Sean Scillieri, 26, of Hawthorne, an employee at the Scillieri Funeral Home on 5th Avenue in Paterson, masterminded a scheme to cash business checks at two check cashing businesses that were written on insufficient funds.

A business manager at the funeral home Scillieri worked with co-conspirators to put his scheme in motion. Ryan Franklin, 24, of Hawthorne; Blerim Ibraimi, 34, of Hawthorne; Brian Zuidema, 32 of Wyckoff; Homero Mendoza-Garcia, 26, of Hawthorne; Andrew Pardine, 27, of Passaic; and Mark Sessoms, 54, of Paterson worked with Scillieri in the four-month long conspiracy.

All seven have been charged with second-degree conspiracy.

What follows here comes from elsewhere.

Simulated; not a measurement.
{"formula": "Rb2CdO2", "space_group": "Pbcn", "property": "orbital make-up of the electronic states", "method": {"name": "r²SCAN, with Löwdin's projections of the states", "program": "our DFT code", "known_error": "In our tests on 61 crystals, our DFT code and VASP agreed within 0.05 eV on a centre and 1 point on a share nine times in ten, but another choice of orbitals often changes a share by 10 to 60% of itself, and typically moves a centre by 0.1 eV, or by 0.3 for an early metal's d and 0.7 for a metal's p."}, "notes": ["Our DFT code projects the states on free atoms' orbitals, made orthogonal by Löwdin's method, and our own script averages over energy, so counts and shares are approximate.", "A shell's centre is the mean energy of the middle 80% of its filled states, over all its element's atoms, and its marks are the means around their 10% and 90% points. Its count includes its share of the bonds, so a formally empty shell has one too.", "What a shell has below the lowest energy that is counted, as in the 2s bands of N, O and F, is left out, so its count can be short.", "In our tests against measurement (in arXiv:1505.05245 and arXiv:2007.11150), r²SCAN put the d states of Zn and Cd 1.6 to 3.2 eV too high.", "Energies are from the valence-band top, and states are counted down to −12 eV, or −17 for Rb 4p and Cd 4d. A shell may have gaps between its marks, so its centre is a mean and needn't be a level. Weight in a distant band can pull a mark far out, and the centre too.", "The shares of the highest filled and the lowest empty state are means over any states that are degenerate with them. Those within 0.3 eV can differ, since a flatter band nearby can outweigh that state.", "These states are calculated without spin–orbit coupling, which would split Rb 4p.", "The remaining notes are on the crystal's structure and ground state.", "The gap of an oxide of Zn, Cd, In or tetravalent Sn in r²SCAN is often half the real one."], "caution": "Some of these results are doubtful; see the notes after them.", "structure": {"cell": {"a": 10.598, "b": 6.373, "c": 6.272}, "sites": [["Rb", "8d", 0.1556, 0.1103, 0.0991], ["Cd", "4c", 0, 0.5356, 0.25], ["O", "8d", 0.0959, 0.3112, 0.4825]], "relaxed_in": "r²SCAN", "starting_structure": "a calculated one from the Materials Project"}, "values": {"filled_shells": {"Rb 4p": {"electrons_per_atom": 6.0, "centre_eV": -10.55, "lower_mark_eV": -11.1, "upper_mark_eV": -10.2}, "Cd 4d": {"electrons_per_atom": 10.0, "centre_eV": -6.68, "lower_mark_eV": -6.9, "upper_mark_eV": -5.9}, "O 2p": {"electrons_per_atom": 5.3, "centre_eV": -1.01, "lower_mark_eV": -3.2, "upper_mark_eV": -0.2}}, "shares_within_0.3_eV_of_the_valence_band_top_percent": {"O 2p": 89, "Cd 4d": 6, "the rest": 5}, "shares_within_0.3_eV_of_the_conduction_band_bottom_percent": {"O 2p": 16, "Cd 4d": 1, "the rest": 83}, "shares_of_the_highest_filled_state_percent": {"O 2p": 90, "Cd 4d": 6, "the rest": 4}, "shares_of_the_lowest_empty_state_percent": {"O 2p": 12, "Cd 4d": 1, "the rest": 86}}, "ground_state": {"method": "r²SCAN", "program": "our DFT code", "energy_above_hull_meV_per_atom": 0, "magnetic_order": "none"}, "notes_on_the_results": {"notes": ["The highest energy at which Rb 4p holds most of the states is −10.06 eV, and the next band begins 2.95 eV above that.", "The rest of the states lies in shells that aren't named, such as most elements' outer s, or in no orbital, as between the atoms. At the conduction-band bottom it is so large that the named shells are a poor description. Most metals' empty p shells aren't projected on, so their neighbours' counts and shares take in part of that weight.", "The remaining notes are on the crystal's structure and ground state.", "Learned potentials relaxed some other structures of this formula and put them higher, and DFT didn't calculate them, so one may still be lower."]}, "run_times": {"this_property": ["Our DFT code, r²SCAN single point with density of states (20 atoms, 48 k-points, 486-point k-mesh for the density of states): 41 s on 16 vCPUs (AMD EPYC)."]}}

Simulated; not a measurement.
{"material": "amorphous Ti₅₉Pb₄₁ oxide", "nominal_atomic_percent": {"O": 61.39, "Pb": 15.83, "Ti": 22.78}, "how_its_cells_were_made": "The learned potential PET-MAD-S 1.6 cooled 6 melts of about 101 atoms (starting temperature 3300 to 4000 K) at 72 to 87 K/ps, with its pressure corrected to DFT's, to 45% of their starting temperature, and then to 300 K in a few ps. VASP, in r²SCAN+rVV10 without spin, then relaxed each glass's atoms and volume at 0 K. Springs kept the hot anions from pairing. So fast a quench leaves more disorder than a real glass has, and the composition may really crystallise or unmix.", "cell": "Number 6 of 6. One cell's values scatter about the glass's.", "atoms_in_the_cell": {"O": 62, "Pb": 16, "Ti": 23}, "structure": {"method": "A learned potential's quench, last relaxed in r²SCAN+rVV10 by our DFT code.", "cubic_cell_side_angstrom": 11.338, "positions_angstrom": {"O": [[4.74, 0.76, 7.9], [10.08, 11.16, 1.23], [8.37, 1.16, 0.03], [5.74, 8.1, 0.38], [3.8, 3.44, 8.32], [10.22, 3.04, 0.15], [3.89, 5.95, 9.4], [0.1, 9.83, 5.08], [7.77, 9.24, 4.98], [0.86, 1.08, 0.1], [10.25, 4.9, 9.55], [3.16, 6.1, 6.01], [7.37, 3.56, 0.69], [10.65, 0.74, 9.5], [8.77, 2.55, 5.87], [5.57, 8.69, 3.25], [9.59, 7.99, 6.33], [5.85, 2.08, 10.45], [2.93, 8.6, 4.96], [5.54, 7.72, 6.11], [7.52, 1.55, 2.8], [4.37, 1.82, 5.02], [8.47, 9.95, 10.39], [6.98, 6.72, 2.61], [6.28, 2.85, 6.82], [6.43, 11.16, 0.96], [6.54, 7.22, 9.06], [2.12, 10.17, 3.04], [0.69, 4.16, 4.44], [9.36, 7.4, 3.72], [5.24, 2.65, 1.65], [1.53, 7.91, 7.88], [3.71, 3.61, 10.93], [10.99, 5.86, 7.0], [0.92, 8.9, 0.03], [1.62, 10.62, 9.13], [9.42, 11.15, 4.25], [1.05, 3.27, 9.56], [1.4, 3.71, 1.11], [5.34, 5.61, 0.94], [7.96, 5.09, 7.43], [9.66, 10.59, 7.18], [6.83, 4.17, 4.37], [0.77, 8.09, 2.56], [1.49, 5.72, 10.49], [10.92, 5.61, 1.29], [3.29, 7.7, 1.49], [0.66, 7.1, 5.03], [1.78, 5.01, 7.86], [9.36, 4.97, 5.01], [4.37, 6.27, 3.51], [10.03, 2.34, 3.76], [3.49, 10.29, 0.81], [7.13, 0.57, 5.53], [6.26, 4.76, 9.98], [6.83, 9.82, 7.72], [3.09, 1.19, 10.15], [4.93, 10.59, 5.68], [8.21, 9.27, 1.97], [11.13, 3.12, 6.9], [8.23, 6.46, 11.11], [1.83, 1.36, 7.62]], "Pb": [[2.75, 10.66, 7.1], [5.47, 5.61, 7.78], [2.49, 3.14, 6.37], [4.78, 3.77, 3.68], [2.64, 7.74, 9.97], [4.54, 10.77, 3.21], [10.31, 7.79, 1.09], [11.05, 9.55, 9.29], [8.27, 3.46, 9.87], [8.85, 6.86, 8.63], [5.17, 10.07, 10.71], [1.53, 5.44, 2.68], [11.28, 0.48, 3.09], [2.75, 1.84, 1.05], [8.36, 4.87, 2.48], [8.08, 0.14, 8.54]], "Ti": [[10.39, 1.24, 11.27], [5.1, 7.28, 2.01], [8.42, 1.32, 4.4], [2.18, 9.14, 1.38], [1.44, 6.56, 6.76], [0.04, 4.34, 8.22], [1.29, 1.09, 9.38], [10.52, 3.51, 5.13], [4.45, 2.0, 9.27], [7.65, 8.27, 3.31], [6.83, 1.73, 1.13], [9.61, 9.77, 5.65], [0.17, 4.43, 11.33], [5.47, 3.98, 0.15], [6.29, 9.44, 6.13], [1.28, 8.82, 4.15], [8.29, 10.64, 0.66], [2.74, 4.58, 9.63], [10.17, 6.68, 5.25], [4.14, 7.26, 5.03], [7.6, 3.92, 6.07], [6.53, 6.61, 10.76], [5.53, 1.21, 6.22]]}}, "density": {"method": "The volume that VASP's r²SCAN+rVV10 gave after the learned potential's quench.", "known_error": "It was 4% from the measured density (root mean square) in 45 oxide glasses and dense films.", "g_per_cm3": 6.16}, "thermal_conductivity": {"method": "Calculated by the harmonic theory of Allen and Feldman, in r²SCAN+rVV10 without spin, by our plane-wave PAW DFT code. That relaxed the cell's atoms again at its volume, to 0.003 eV/Å, and found its force constants by perturbation theory, at 500 eV and Γ. They were interpolated to 4×4×4 wavevectors, with the long-ranged forces of the Born charges. A mode's diffusivity sums its couplings to the others by the heat flux, and we gave that sum's delta function a Gaussian's standard deviation of 0.98 meV, which is four spacings of the lower half of the modes. The modes have Bose–Einstein statistics, and the structure is frozen at every temperature. Anharmonicity, the long free paths of sound waves, any electrons' heat and a film's interfaces are left out.", "known_error": "It usually reads low, and it failed its check on films. For about 55 bulk oxide glasses at room temperature, it gave a median 0.8 of the measured value, and 0.65 to 1.1 for eight in ten. About a quarter of those were measured as diffusivities, which we multiplied by our own heat capacities. For 19 oxide and nitride films the median was 0.8 too, but that range was 0.5 to 1.6, and it predicted the changes between one laboratory's films no better than assuming none. In–Zn and In–Ga–Zn oxides read 0.45 to 0.75, and no oxide of Hf or Zr could be checked. Other temperatures are nearly unchecked, and the cold values can be much lower still, as Si₃N₄'s was at 100 K.", "at_300_k_w_per_m_k": 0.647, "along_x_y_and_z_at_300_k_w_per_m_k": [0.716, 0.617, 0.608], "by_temperature_w_per_m_k": {"100 K": 0.323, "150 K": 0.445, "200 K": 0.535, "250 K": 0.6, "300 K": 0.647, "400 K": 0.707, "500 K": 0.741, "600 K": 0.762}}, "dielectric_response": {"method": "Perturbation theory in r²SCAN+rVV10 by our DFT code, on a shifted 2×2×2 mesh, with the ions' part from the harmonic modes at Γ. One soft mode can dominate that part in a cell.", "known_error": "These weren't themselves checked against measurements. In 356 oxide cells both constants were a median 2% above those of a method in VASP, whose static constant erred by about 25% against measured oxides. That one was 1.6 to 1.8 times too high for five of nine films with much La or Zr, and only 0.4 to 0.6 of the four highest measured constants, those of Nb₂O₅, SrTa₂O₆, LaLuO₃ and a bismuth borate.", "electronic_dielectric_constant": 5.23, "static_dielectric_constant": 29.4, "mean_born_charges_e": {"O": -2.64, "Pb": 3.29, "Ti": 4.84}}, "run_times": ["r²SCAN+rVV10 relaxation, perturbation theory with a field and Allen–Feldman sums in our DFT code (101 atoms): 684 s on 16 vCPUs (AMD EPYC)."]}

Authorities said Scillieri “floated” the checks between various checking accounts under his control to artificially inflate the balance in the funeral home’s checking account. ”When Scillieri failed to cover the outstanding checks, the scheme collapsed and the check cashing businesses sustained a $260,000 loss,” authorities said.

Each of the seven alleged conspirators personally profited by sharing the cash obtained from the check cashing businesses, authorities said. Authorities said during the four-month May, June, July, and August 2013 the scheme was being run over $1.4 million worth of checks were floated through the funeral homes’ business checking account.

The seven allegedly “structured” the transactions by cashing out checks under $10,000 to avoid hitting bank reporting threshold requirement.

Franklin, Ibraimi, Mendoza-Garcia, Pardine and Zuidema are charged with second-degree theft by deception, passing bad checks, money laundering, and third-degree structuring, authorities said.

Scillieri is charged with first-degree money laundering, second-degree theft by deception, passing bad checks, and third-degree structuring.

Sessoms is charged with third-degree theft by deception, passing bad checks, money laundering, and structuring, authorities said.

A first-degree offense is punishable by 10-20 years in state prison. A second-degree crime is punishable by 5-10 years in state prison. And a third-degree crime is punishable by three-five years in state prison, authorities said.